Journal of Aerospace Information Systems, cilt.21, sa.5, ss.443-454, 2024 (SCI-Expanded) identifier identifier

  • Yayın Türü: Makale / Tam Makale
  • Cilt numarası: 21 Sayı: 5
  • Basım Tarihi: 2024
  • Doi Numarası: 10.2514/1.i011351
  • Dergi Adı: Journal of Aerospace Information Systems
  • Derginin Tarandığı İndeksler: Science Citation Index Expanded (SCI-EXPANDED), Scopus, Aerospace Database, Communication Abstracts, Compendex, INSPEC, Metadex, Civil Engineering Abstracts
  • Sayfa Sayıları: ss.443-454
  • Orta Doğu Teknik Üniversitesi Adresli: Evet

Özet

Avionics Full-Duplex Switched Ethernet (AFDX) is a popular network technology for integrated modular avionics (IMA).

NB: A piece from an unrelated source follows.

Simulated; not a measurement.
{"formula": "Ba4Sr8Ca", "space_group": "R-3m", "property": "electric field gradients and quadrupole couplings", "method": {"name": "r²SCAN", "program": "dft", "known_error": "In our tests on 74 crystals, 83 quadrupole couplings of various elements lay typically 10% from the measured ones, and within 25% four times in five, though small ones can be far off."}, "notes": ["The gradients are for atoms at rest. Vzz is the tensor's principal value of largest size. A coupling is the size of eQVzz/h, for the isotope's tabulated quadrupole moment Q (Stone, IAEA, INDC(NDS)-0833, 2021). A site's number counts its element's sites in the structure's order."], "caution": "Some of these results are doubtful; see the notes after them.", "values": {"sites": {"Ba1": {"Vzz_1e21_V_per_m2": -1.72, "asymmetry": 0.0, "Vzz_axis": "along c", "isotope": "137Ba", "quadrupole_coupling_size_MHz": 9.82, "highest_NQR_line_MHz": 4.91}, "Ba2": {"Vzz_1e21_V_per_m2": 0.69, "asymmetry": 0.0, "Vzz_axis": "along c", "isotope": "137Ba", "quadrupole_coupling_size_MHz": 3.96, "highest_NQR_line_MHz": 1.98}, "Sr1": {"Vzz_1e21_V_per_m2": -0.45, "asymmetry": 0.0, "isotope": "87Sr", "quadrupole_coupling_size_MHz": 3.28, "highest_NQR_line_MHz": 0.547}, "Sr2": {"Vzz_1e21_V_per_m2": 0.09, "asymmetry": 0.0, "isotope": "87Sr", "quadrupole_coupling_size_MHz": 0.652, "highest_NQR_line_MHz": 0.109}, "Sr3": {"Vzz_1e21_V_per_m2": 1.32, "asymmetry": 0.0, "isotope": "87Sr", "quadrupole_coupling_size_MHz": 9.77, "highest_NQR_line_MHz": 1.63}, "Sr4": {"Vzz_1e21_V_per_m2": -0.92, "asymmetry": 0.0, "isotope": "87Sr", "quadrupole_coupling_size_MHz": 6.77, "highest_NQR_line_MHz": 1.13}, "Ca": {"Vzz_1e21_V_per_m2": 0.56, "asymmetry": 0.0, "isotope": "43Ca", "quadrupole_coupling_size_MHz": 0.552, "highest_NQR_line_MHz": 0.118}}}, "structure": {"cell": {"a": 6.863, "c": 54.643}, "sites": [["Ba", "6c", 0, 0, 0.1529], ["Ba", "6c", 0, 0, 0.3835], ["Sr", "6c", 0, 0, 0.0749], ["Sr", "6c", 0, 0, 0.2318], ["Sr", "6c", 0, 0, 0.3087], ["Sr", "6c", 0, 0, 0.4609], ["Ca", "3a", 0, 0, 0]], "relaxed_in": "r²SCAN", "starting_structure": "a calculated one from the Alexandria database"}, "ground_state": {"method": "r²SCAN", "program": "dft", "energy_above_hull_meV_per_atom": 27, "magnetic_order": "none"}, "notes_on_the_results": {"notes": ["At Sr1, Sr2, Sr3, Sr4 and Ca, a coarser mesh of k-points may change the gradient by up to a quarter, or by 0.04 × 10²¹ V/m² where it is small."]}, "run_times": {"this_property": ["r²SCAN single point with electric field gradients, 2 runs (13 atoms): 10 s (128 k-points) and 16 s (338 k-points) on 16 vCPUs (AMD EPYC)."]}}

polar one's, 18 to 39% in the tetragonal one's and 7 to 43% in e33.", "In 5 doped zirconias, the standard deviation between two or three quasi-random arrangements was 0 to 1% in the monoclinic phase's mean static permittivity, 1 to 10% in the polar one's, 2 to 7% in the tetragonal one's and 3 to 32% in e33.", "In 49 random cases, two searches for the structures ended over 2 meV per formula unit apart in 21 of 218 phases, so a lower form may remain."], "doubts": ["Some of these results are doubtful; see the notes after them."], "phases": {"polar orthorhombic (Pca2₁)": {"mean_static_permittivity": {"r²SCAN+rVV10": 21.3, "r²SCAN": 22.0, "PBEsol": 22.6, "LDA": 21.4, "HSE06": 21.1}, "static_permittivity_11_22_33": {"r²SCAN+rVV10": [19.0, 23.1, 21.6], "r²SCAN": [19.5, 24.0, 22.4], "PBEsol": [20.2, 25.1, 22.6], "LDA": [19.3, 23.7, 21.2], "HSE06": [18.6, 22.9, 21.8]}, "mean_optical_permittivity": {"r²SCAN+rVV10": 4.77, "r²SCAN": 4.74, "PBEsol": 5.18, "LDA": 5.2, "HSE06": 4.44}, "e33_C_per_m2": {"r²SCAN+rVV10": -1.38, "r²SCAN": -1.27, "PBEsol": -1.32, "LDA": -1.45, "HSE06": -1.3}, "e31_C_per_m2": {"r²SCAN+rVV10": -1.63, "r²SCAN": -1.92, "PBEsol": -1.6, "LDA": -1.31, "HSE06": -1.96}, "e32_C_per_m2": {"r²SCAN+rVV10": -1.46, "r²SCAN": -1.48, "PBEsol": -1.42, "LDA": -1.37, "HSE06": -1.43}, "e15_C_per_m2": {"r²SCAN+rVV10": -0.25, "r²SCAN": -0.31, "PBEsol": -0.24, "LDA": -0.17, "HSE06": -0.33}, "e24_C_per_m2": {"r²SCAN+rVV10": 0.64, "r²SCAN": 0.63, "PBEsol": 0.68, "LDA": 0.71, "HSE06": 0.54}, "d33_pm_per_V": {"r²SCAN+rVV10": -2.0, "r²SCAN": -1.5, "PBEsol": -1.9, "LDA": -2.5, "HSE06": -1.6}, "d31_pm_per_V": {"r²SCAN+rVV10": -2.7, "r²SCAN": -4.0, "PBEsol": -2.8, "LDA": -1.6, "HSE06": -4.2}, "d32_pm_per_V": {"r²SCAN+rVV10": -1.8, "r²SCAN": -1.7, "PBEsol": -1.9, "LDA": -1.8, "HSE06": -1.5}, "d15_pm_per_V": {"r²SCAN+rVV10": -2.5, "r²SCAN": -3.4, "PBEsol": -2.7, "LDA": -1.7, "HSE06": -3.6}, "d24_pm_per_V": {"r²SCAN+rVV10": 6.5, "r²SCAN": 6.6, "PBEsol": 7.6, "LDA": 7.4, "HSE06": 5.5}, "d33f_pm_per_V": {"r²SCAN+rVV10": -3.41, "r²SCAN": -3.12, "PBEsol": -3.41, "LDA": -3.61, "HSE06": -3.14}, "C11_C22_C33_GPa": {"r²SCAN+rVV10": [407, 417, 406], "r²SCAN": [382, 415, 408], "PBEsol": [389, 397, 388], "LDA": [429, 417, 402], "HSE06": [374, 421, 413]}, "C23_C13_C12_GPa": {"r²SCAN+rVV10": [134, 118, 156], "r²SCAN": [132, 109, 145], "PBEsol": [130, 117, 151], "LDA": [140, 134, 172], "HSE06": [132, 104, 142]}, "C44_C55_C66_GPa": {"r²SCAN+rVV10": [98, 99, 141], "r²SCAN": [96, 92, 136], "PBEsol": [90, 92, 133], "LDA": [96, 101, 144], "HSE06": [99, 91, 135]}, "Hill_bulk_and_shear_moduli_GPa": {"r²SCAN+rVV10": [227, 121], "r²SCAN": [219, 117], "PBEsol": [219, 113], "LDA": [237, 120], "HSE06": [218, 118]}, "gap_eV": {"r²SCAN+rVV10": 4.21, "r²SCAN": 4.22, "PBEsol": 3.72, "LDA": 3.71, "HSE06": 5.41}, "lattice_constants_A": {"r²SCAN+rVV10": [5.227, 5.013, 5.039], "r²SCAN": [5.243, 5.024, 5.055], "PBEsol": [5.224, 5.012, 5.037], "LDA": [5.178, 4.972, 4.993], "HSE06": [5.241, 5.028, 5.057]}, "what_explains_them_in_r²SCAN+rVV10": {"volume_per_cation_site_A3": 33.01, "density_g_per_cm3": 10.382, "by_element": {"Sc": {"coordination": 6.7, "bond_A": 2.159, "bader_charge_e": 2.14, "mean_born_charge_e": 4.03, "shift_against_O_pm_per_MV_per_cm": 0.77, "shift_against_O_pm_per_percent_of_strain": -1.08}, "Hf": {"coordination": 6.8, "bond_A": 2.131, "bader_charge_e": 2.73, "mean_born_charge_e": 5.21, "shift_against_O_pm_per_MV_per_cm": 0.67, "shift_against_O_pm_per_percent_of_strain": -1.02}, "Ta": {"coordination": 6.6, "bond_A": 2.045, "bader_charge_e": 3.04, "mean_born_charge_e": 6.21, "shift_against_O_pm_per_MV_per_cm": 0.62, "shift_against_O_pm_per_percent_of_strain": -0.92}, "O": {"coordination": 3.4, "bond_A": 2.127, "bader_charge_e": -1.36, "mean_born_charge_e": -2.6}}, "largest_shear_stress_that_the_held_shape_leaves_GPa": 0.2, "anions'_mean_polar_shift_A": 0.286, "effective_polar_frequency_per_cm": 311, "ions'_part_of_the_permittivity_33": {"linear": 16.9, "between fields of ±1 MV/cm": 16.9}, "with_the_ions_clamped": {"e33_C_per_m2": 0.63, "C33_GPa": 455}, "ions'_part_of_e33_C_per_m2": {"linear": -2.01, "between strains of ±0.5%": -2.01}}}, "tetragonal (P4₂/nmc)": {"mean_static_permittivity": {"r²SCAN+rVV10": 86.1, "r²SCAN": 34.7, "PBEsol": 96.1, "LDA": 69.6, "HSE06": 26.9}, "static_permittivity's_principal_values": {"r²SCAN+rVV10": [17.5, 107.3, 133.6], "r²SCAN": [18.7, 34.2, 51.3], "PBEsol": [18.8, 121.5, 148.1], "LDA": [18.5, 93.1, 97.2], "HSE06": [17.5, 23.5, 39.7]}, "mean_optical_permittivity": {"r²SCAN+rVV10": 4.78, "r²SCAN": 4.73, "PBEsol": 5.2, "LDA": 5.25, "HSE06": 4.39}, "gap_eV": {"r²SCAN+rVV10": 4.49, "r²SCAN": 4.46, "PBEsol": 4.0, "LDA": 3.89, "HSE06": 5.62}, "lattice_constants_A": {"r²SCAN+rVV10": [5.176, 5.047, 5.045], "r²SCAN": [5.196, 5.085, 5.061], "PBEsol": [5.169, 5.045, 5.043], "LDA": [5.1, 5.001, 4.999], "HSE06": [5.23, 5.096, 5.066]}, "share_of_Hf_and_Zr_with_eight_bonds_of_those_that_vacancies_allow": {"r²SCAN+rVV10": 0.97, "r²SCAN": 0.4, "PBEsol": 0.97, "LDA": 1.0, "HSE06": 0.3}, "no_value": {"r²SCAN+rVV10": "It's unstable against some strain, so nothing that rests on its stiffness is given."}, "what_explains_them_in_r²SCAN+rVV10": {"volume_per_cation_site_A3": 32.95, "density_g_per_cm3": 10.403, "by_element": {"Sc": {"coordination": 6.3, "bond_A": 2.157, "bader_charge_e": 2.14, "mean_born_charge_e": 4.02, "shift_against_O_pm_per_MV_per_cm": 18.05}, "Hf": {"coordination": 6.6, "bond_A": 2.135, "bader_charge_e": 2.74, "mean_born_charge_e": 5.28, "shift_against_O_pm_per_MV_per_cm": 17.98}, "Ta": {"coordination": 5.2, "bond_A": 1.978, "bader_charge_e": 3.02, "mean_born_charge_e": 6.14, "shift_against_O_pm_per_MV_per_cm": 19.56}, "O": {"coordination": 3.3, "bond_A": 2.13, "bader_charge_e": -1.36, "mean_born_charge_e": -2.63}}, "largest_shear_stress_that_the_held_shape_leaves_GPa": 0.6, "anions'_mean_tetragonal_shift_along_a_b_c_A": [0.27, 0.02, 0.02], "effective_polar_frequency_per_cm": 140, "ions'_part_of_the_permittivity_33": {"linear": 121.2, "between fields of ±1 MV/cm": 420.0}}}, "monoclinic (P2₁/c)": {"mean_static_permittivity": {"r²SCAN+rVV10": 17.6, "r²SCAN": 17.9, "PBEsol": 18.5, "LDA": 17.7, "HSE06": 17.2}, "static_permittivity's_principal_values": {"r²SCAN+rVV10": [14.3, 18.3, 20.0], "r²SCAN": [14.7, 18.6, 20.4], "PBEsol": [15.1, 19.1, 21.2], "LDA": [14.4, 18.4, 20.4], "HSE06": [14.5, 17.7, 19.5]}, "mean_optical_permittivity": {"r²SCAN+rVV10": 4.61, "r²SCAN": 4.58, "PBEsol": 4.99, "LDA": 5.02, "HSE06": 4.29}, "Hill_bulk_and_shear_moduli_GPa": {"r²SCAN+rVV10": [191, 104]}, "gap_eV": {"r²SCAN+rVV10": 4.13, "r²SCAN": 4.1, "PBEsol": 3.6, "LDA": 3.61, "HSE06": 5.25}, "lattice_constants_A": {"r²SCAN+rVV10": [5.256, 5.085, 5.178], "r²SCAN": [5.29, 5.108, 5.176], "PBEsol": [5.267, 5.092, 5.169], "LDA": [5.209, 5.043, 5.136], "HSE06": [5.298, 5.121, 5.168]}, "what_explains_them_in_r²SCAN+rVV10": {"angles_deg": [90.0, 90.0, 99.3], "volume_per_cation_site_A3": 34.14, "density_g_per_cm3": 10.038, "by_element": {"Sc": {"coordination": 6.6, "bond_A": 2.149, "bader_charge_e": 2.13, "mean_born_charge_e": 3.97, "shift_against_O_pm_per_MV_per_cm": 0.55}, "Hf": {"coordination": 6.7, "bond_A": 2.125, "bader_charge_e": 2.72, "mean_born_charge_e": 5.15, "shift_against_O_pm_per_MV_per_cm": 0.49}, "Ta": {"coordination": 6.6, "bond_A": 2.042, "bader_charge_e": 3.04, "mean_born_charge_e": 6.16, "shift_against_O_pm_per_MV_per_cm": 0.52}, "O": {"coordination": 3.4, "bond_A": 2.123, "bader_charge_e": -1.36, "mean_born_charge_e": -2.57}}, "largest_shear_stress_that_the_held_shape_leaves_GPa": 0.2, "effective_polar_frequency_per_cm": 346, "ions'_part_of_the_permittivity_33": {"linear": 13.6, "between fields of ±1 MV/cm": 13.6}}}}, "changes": {"from": "HfO2, stress-free", "the polar phase's mean static permittivity": {"r²SCAN+rVV10": 0.4, "r²SCAN": 0.4, "PBEsol": 0.3, "LDA": 0.3, "HSE06": 0.3, "methods_agree_on_the_sign": "yes"}, "the polar phase's e33, in C/m²": {"r²SCAN+rVV10": 0.02, "r²SCAN": 0.0, "PBEsol": 0.02, "LDA": 0.02, "HSE06": 0.0, "methods_agree_on_the_sign": "too close to tell"}, "the polar phase's d33 with its plane clamped, in pm/V": {"r²SCAN+rVV10": 0.01, "r²SCAN": -0.02, "PBEsol": 0.01, "LDA": 0.03, "HSE06": -0.03, "methods_agree_on_the_sign": "too close to tell"}, "the tetragonal phase's mean static permittivity": {"r²SCAN+rVV10": 6.5, "r²SCAN": -87.4, "PBEsol": 10.7, "LDA": 13.4, "HSE06": -54.4, "methods_agree_on_the_sign": "no"}, "the monoclinic phase's mean static permittivity": {"r²SCAN+rVV10": 0.3, "r²SCAN": 0.3, "PBEsol": 0.3, "LDA": 0.2, "HSE06": 0.2, "methods_agree_on_the_sign": "too close to tell"}}, "r²SCAN+rVV10_structure_of_the_polar_phase": {"cell_A": [[10.454, 0.0, 0.0], [0.0, 10.026, 0.0], [0.0, 0.0, 10.079]], "fractional_positions": {"Sc": "0.9839 0.9920 0.9991", "Hf": "0.9830 0.9911 0.5007; 0.0167 0.7611 0.7518; 0.0152 0.7610 0.2491; 0.9843 0.4910 0.0001; 0.9848 0.4913 0.4993; 0.0170 0.2561 0.7489; 0.0170 0.2565 0.2476; 0.7681 0.9904 0.7520; 0.7678 0.9918 0.2490; 0.7369 0.7612 0.0034; 0.7333 0.7597 0.5003; 0.7663 0.4914 0.2493; 0.7335 0.2559 0.0016; 0.7344 0.2582 0.4989; 0.4843 0.9903 0.9997; 0.4835 0.9924 0.5001; 0.5146 0.7589 0.7485; 0.5163 0.7594 0.2501; 0.4832 0.4919 0.0006; 0.4831 0.4928 0.4990; 0.5164 0.2583 0.7511; 0.5154 0.2591 0.2503; 0.2655 0.9902 0.7515; 0.2654 0.9904 0.2492; 0.2323 0.7603 0.0004; 0.2323 0.7587 0.4994; 0.2663 0.4903 0.7502; 0.2654 0.4916 0.2495; 0.2320 0.2570 0.0007; 0.2342 0.2586 0.4994", "Ta": "0.7674 0.4909 0.7509", "O": "0.8671 0.8502 0.8735; 0.8821 0.8542 0.6250; 0.8671 0.8555 0.3763; 0.8790 0.8516 0.1268; 0.9304 0.5845 0.8126; 0.8123 0.5868 0.5761; 0.9325 0.5905 0.3208; 0.8158 0.5879 0.0671; 0.8612 0.3593 0.8713; 0.8822 0.3575 0.6269; 0.8665 0.3556 0.3749; 0.8833 0.3549 0.1232; 0.9323 0.0903 0.8154; 0.8148 0.0892 0.5687; 0.9340 0.0896 0.3206; 0.8150 0.0901 0.0711; 0.6184 0.8893 0.8749; 0.6327 0.8959 0.6252; 0.6172 0.8949 0.3756; 0.6319 0.8966 0.1252; 0.6874 0.6513 0.8127; 0.5645 0.6626 0.5668; 0.6842 0.6606 0.3191; 0.5675 0.6611 0.0676; 0.6208 0.3998 0.8721; 0.6386 0.3988 0.6285; 0.6165 0.3956 0.3763; 0.6323 0.3947 0.1248; 0.6825 0.1597 0.8204; 0.5651 0.1642 0.5682; 0.6837 0.1617 0.3185; 0.5642 0.1621 0.0673; 0.3680 0.8535 0.8748; 0.3824 0.8546 0.6252; 0.3668 0.8549 0.3752; 0.3838 0.8545 0.1247; 0.4347 0.5893 0.8182; 0.3151 0.5894 0.5688; 0.4339 0.5894 0.3184; 0.3164 0.5896 0.0683; 0.3685 0.3543 0.8751; 0.3852 0.3558 0.6247; 0.3667 0.3556 0.3749; 0.3819 0.3546 0.1251; 0.4353 0.0875 0.8173; 0.3152 0.0887 0.5683; 0.4346 0.0890 0.3186; 0.3166 0.0875 0.0672; 0.1194 0.8947 0.8747; 0.1317 0.8950 0.6255; 0.1165 0.8960 0.3759; 0.1348 0.8913 0.1276; 0.1815 0.6581 0.8192; 0.0638 0.6615 0.5683; 0.1831 0.6606 0.3190; 0.0642 0.6603 0.0674; 0.1153 0.3937 0.8745; 0.1339 0.3955 0.6241; 0.1164 0.3948 0.3743; 0.1325 0.3975 0.1242; 0.1856 0.1619 0.8167; 0.0651 0.1622 0.5677; 0.1852 0.1612 0.3183; 0.0676 0.1620 0.0698"}}, "notes_on_the_results": {"doubts": ["In r²SCAN and HSE06 the tetragonal cell has distorted with the cell's own period, and only 30 to 40% of the Hf and Zr that could have eight bonds keep them. That can halve its permittivity. The other methods are in a less distorted form.", "In r²SCAN+rVV10 the tetragonal cell would deform if it were wholly free, so its permittivity is only that of a held cell. The other methods weren't tested for that.", "The tetragonal phase's ions don't respond linearly to fields of ±1 MV/cm in r²SCAN+rVV10, so its linear values may hold only for much smaller ones.", "The methods disagree widely on the tetragonal phase's mean static permittivity: from 26.9 to 96.1."]}, "run_times": ["one phase's search with PET-MAD, and its r²SCAN+rVV10 relaxations in our DFT code, 6 runs (96 atoms): 108 to 874 s each on 8 vCPUs (AMD EPYC).", "r²SCAN+rVV10 relaxations and responses to fields and strains, for 3 phases, in our DFT code (96 atoms): 3,600 s on 16 vCPUs (AMD EPYC).", "the phases relaxed again in r²SCAN, in our DFT code, with steps from PET-MAD (96 atoms): 205 s on 8 vCPUs (AMD EPYC).", "r²SCAN relaxations and responses to fields and strains, for 3 phases, in our DFT code (96 atoms): 1,950 s on 16 vCPUs (AMD EPYC).", "the phases relaxed again in PBEsol, in our DFT code, with steps from PET-MAD (96 atoms): 99 s on 8 vCPUs (AMD EPYC).", "PBEsol relaxations and responses to fields and strains, for 3 phases, in our DFT code (96 atoms): 1,752 s on 16 vCPUs (AMD EPYC).", "the phases relaxed again in LDA, in our DFT code, with steps from PET-MAD (96 atoms): 136 s on 8 vCPUs (AMD EPYC).", "LDA relaxations and responses to fields and strains, for 3 phases, in our DFT code (96 atoms): 1,514 s on 16 vCPUs (AMD EPYC).", "HSE06 relaxations and responses to fields and strains, for 3 phases, in our DFT code (96 atoms): 475 s on one H200."]}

When designing an AFDX network, it is important to fulfill the real-time communication requirements of avionic systems. To this end, simulation tools offer a low-cost solution for the performance evaluation of a given AFDX network and message set configuration at the design stage. In this paper, we develop an improved AFDX model for the widely used OMNeT++ (extensible, modular, component-based C++ simulation library and framework) network simulator. Our model exhibits high fidelity to the standard, adds detailed parameter configuration and data logging capabilities, and is compatible with the most recent OMNeT++ version. Our model is accepted by the OMNeT++ community and published as the current AFDX simulation model. Moreover, we propose a complete AFDX simulation framework by augmenting our improved OMNeT++ models with a new network configuration and analysis software tool that we call ANCAT. ANCAT enables users who lack familiarity with the OMNeT++ interface and specific file formats to provide simulation parameters in generic file formats such as.xlsx. Subsequently, ANCAT runs the simulation and generates reports for the results. We first systematically verify the correctness of our AFDX simulation framework by custom-designed experiments. Then, we investigate the practicability of our proposed framework with the performance analysis of a realistic AFDX network topology and message set. In particular, we demonstrate that our proposed framework can be efficiently used to explore the real-time capabilities and relevant features of AFDX networks, as well as provide basic guidelines for network configuration.